Carlyle’s Q2 profit misses estimates

By Echo Wang

NEW YORK (Reuters) – Private equity firm Carlyle Group reported a larger-than expected 11.7% year-on-year drop in second-quarter distributable earnings on Monday, as record revenue from management and transaction fees did not offset a big drop in performance fees.

The decline was due to Carlyle generating less cash from asset sales. This resulted in smaller profit, because Carlyle gets a cut of the cash generated as performance fees. Fees it receives for managing investors’ money jumped, but were not enough to make up the difference.

Distributable earnings, which measures cash that can be returned to shareholders, dropped to $343 million from $389 million a year earlier. This translated into after-tax distributable earnings of 78 cents per share, which fell short of the average Wall Street analyst estimate of 83 cents, according to LSEG data.

The Washington, D.C.-based firm reported fee-related earnings of $273 million, its highest ever and a 32% increase from the previous year. Its fee-related earnings margin came in at 46%, up from 34% in the same quarter last year.

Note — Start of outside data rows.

Compound & Symmetry & Case & Functional & Result & observed \\
\hline
YSbSe3 & R3m & - & r2SCAN+D4 & net magnetic moment μ 0.00 Bohr magnetons per atom & - \\
Fe₄V & Fmmm & - & r²SCAN & calculated density 7.72 g/cm³; E_hull (compound itself excluded from the hull) 83 meV atom⁻¹; E_coh per atom 4.68 eV per atom; electronic density of states at the Fermi level N(EF) 0.69 per eV per atom & - \\
Ti₅La₄Si₄O₂₂ & C2/m & - & r2SCAN+U & calculated density 4.89 g/cm³; E_hull (compound itself excluded from the hull) -17 meV atom⁻¹ & - \\
La₅Te₃ & Pnma & (1 1 1) surface & r²SCAN & specific surface energy 0.62 J/m^2 & - \\
InEr₂Te & Cmcm & - & r²SCAN & average volume per atom 27.6 Å³/atom & - \\
LaMg9Pd3 & C2/m & - & r²SCAN & heat of formation -0.39 eV per atom & - \\
BeZn₃S₄ & I4̄2m & (1 0 2) surface & RPBE & H adsorption energy (RPBE) 1.79 eV & - \\
La2Ni & C2/m & (20-1) surface & r²SCAN & vacuum work function 3.00 eV & - \\
Ni₂Ge₃O₈ & C2/m & - & r²SCAN & net magnetic moment μ 0.00 Bohr magnetons per atom & - \\
Mo₆CsTe₇ & R3̄ & - & r²SCAN & heat of formation -0.47 eV per atom & - \\
AgNa₂P & Cmcm & - & r²SCAN & net magnetic moment μ 0.00 Bohr magnetons per atom & - \\
Zr₄SiAs & P4/mcc & (1 0 1) surface & r²SCAN & vacuum work function 3.30 eV & - \\
AlFeZr & Amm2 & - & r²SCAN & compression modulus 123 GPa & - \\
Cu₂O & Fm3̄m & - & r²SCAN & calculated density 7.20 g/cm³; E_coh per atom 3.48 eV per atom; electronic density of states at the Fermi level N(EF) 1.064 per eV per atom & Cu2O (Pn-3m): density 6 g/cm³ (293 to 298 K), cohesive energy 1094.4 kJ/mol (standard enthalpy of atomisation at 298 K) \\
AuCsCl₃ & Pm3̄m & - & r²SCAN & compression modulus 43 GPa & - \\
Pd₆Ca₂Sb & R3̄m & - & r²SCAN & average volume per atom 19.1 Å³/atom & - \\
ZnMgSeS & P3m1 & Si_Se & the study of a defect (r2SCAN, against HSE06's band edges, with one trapped carrier's self-interaction removed) & defect formation energy E_f (EF at midgap, most favorable chemical potentials) 2.93 eV & - \\
SnMgAg₂S₄ & Pc & Vac_S⁰ & r2SCAN+rVV10 & change in net magnetic moment per vacancy 0.00 μB & - \\
zinc-blende InP & - & Co_In & the study of a defect (r2SCAN+rVV10, against HSE06's band edges) & defect formation energy E_f (EF at midgap, most favorable chemical potentials) 1.72 eV & - \\
CaScNi & Cmcm & - & r²SCAN & shear modulus μ 16 GPa; Young's modulus E 42 GPa & - \\
SiAsS & Pnna & - & the study of doping limits (r2SCAN+rVV10, against HSE06's band edges) & p-type pinning energy relative to the VBM 0.20 eV; depth of the n-type pinning level below the bottom of the conduction band 0.62 eV & - \\
Ga₂HgO₄ & Fd3̄m & - & the study of doping limits (r2SCAN, against HSE06's band edges) & depth of the n-type pinning level below the bottom of the conduction band -0.45 eV; p-type pinning energy relative to the VBM 2.40 eV & - \\
Ni₃K₂F₈ & R3̄m & - & r2SCAN+U & heat of formation -2.52 eV per atom & - \\
NiMg₁₁Y & C2/m & - & r²SCAN & net magnetic moment μ 0.00 Bohr magnetons per atom & - \\
Sc₂GeP & Cmcm & - & HSE06 & net magnetic moment μ 0.00 Bohr magnetons per atom & - \\
InNaRb₂Cl₆ & Fm3̄m & - & r2SCAN+rVV10 & average volume per atom 27.6 Å³/atom & - \\
GaCdSbS & Pca2₁ & - & r2SCAN+rVV10 & calculated density 5.25 g/cm³; E_hull (compound itself excluded from the hull) 29 meV atom⁻¹; E_coh per atom 3.01 eV per atom & - \\
ThOs2SiC & Cmcm & - & r2SCAN+rVV10 & calculated density 13.69 g/cm³; E_hull (compound itself excluded from the hull) -47 meV atom⁻¹; E_coh per atom 7.79 eV per atom; electronic density of states at the Fermi level N(EF) 0.34 per eV per atom & - \\
full-Heusler AlVFe₂ & - & (1 1 0) surface, non-spin-polarized & r2SCAN+rVV10 & specific surface energy 3.62 J/m^2 & - \\
LiHf7N8 & Fm-3m & - & r²SCAN & heat of formation -1.87 eV per atom & - \\
BaP₈ & P1̄ & - & r2SCAN+rVV10 & computed VBM–CBM gap 0.95 eV & - \\
BaTeS₃ & Pnma & - & r²SCAN & heat of formation -1.07 eV per atom & - \\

Carlyle’s assets under management rose 13% from the prior quarter to $435 billion.

Carlyle’s corporate private equity funds rose 2% during the quarter, real estate funds appreciated 1%, infrastructure and natural resources funds gained 3%, and global credit funds appreciated 3%. Last month, bigger rival Blackstone reported that its core private equity funds appreciated by 2%, and opportunistic real estate funds grew by 0.3%.

Carlyle raised $12.4 billion from investors during the quarter, primarily driven by commitments in real estate and the closing of four new collateralized loan obligations.

The alternative asset manager raised $2.8 billion for its fifth Japan buyout fund in the quarter, marking the largest Japan-focused buyout fund ever.

Carlyle spent $4 billion on new acquisitions and retained $83 billion of unspent capital. Together with private equity firm KKR, it won an auction for a $10 billion student loan book from Discover Financial Services in June.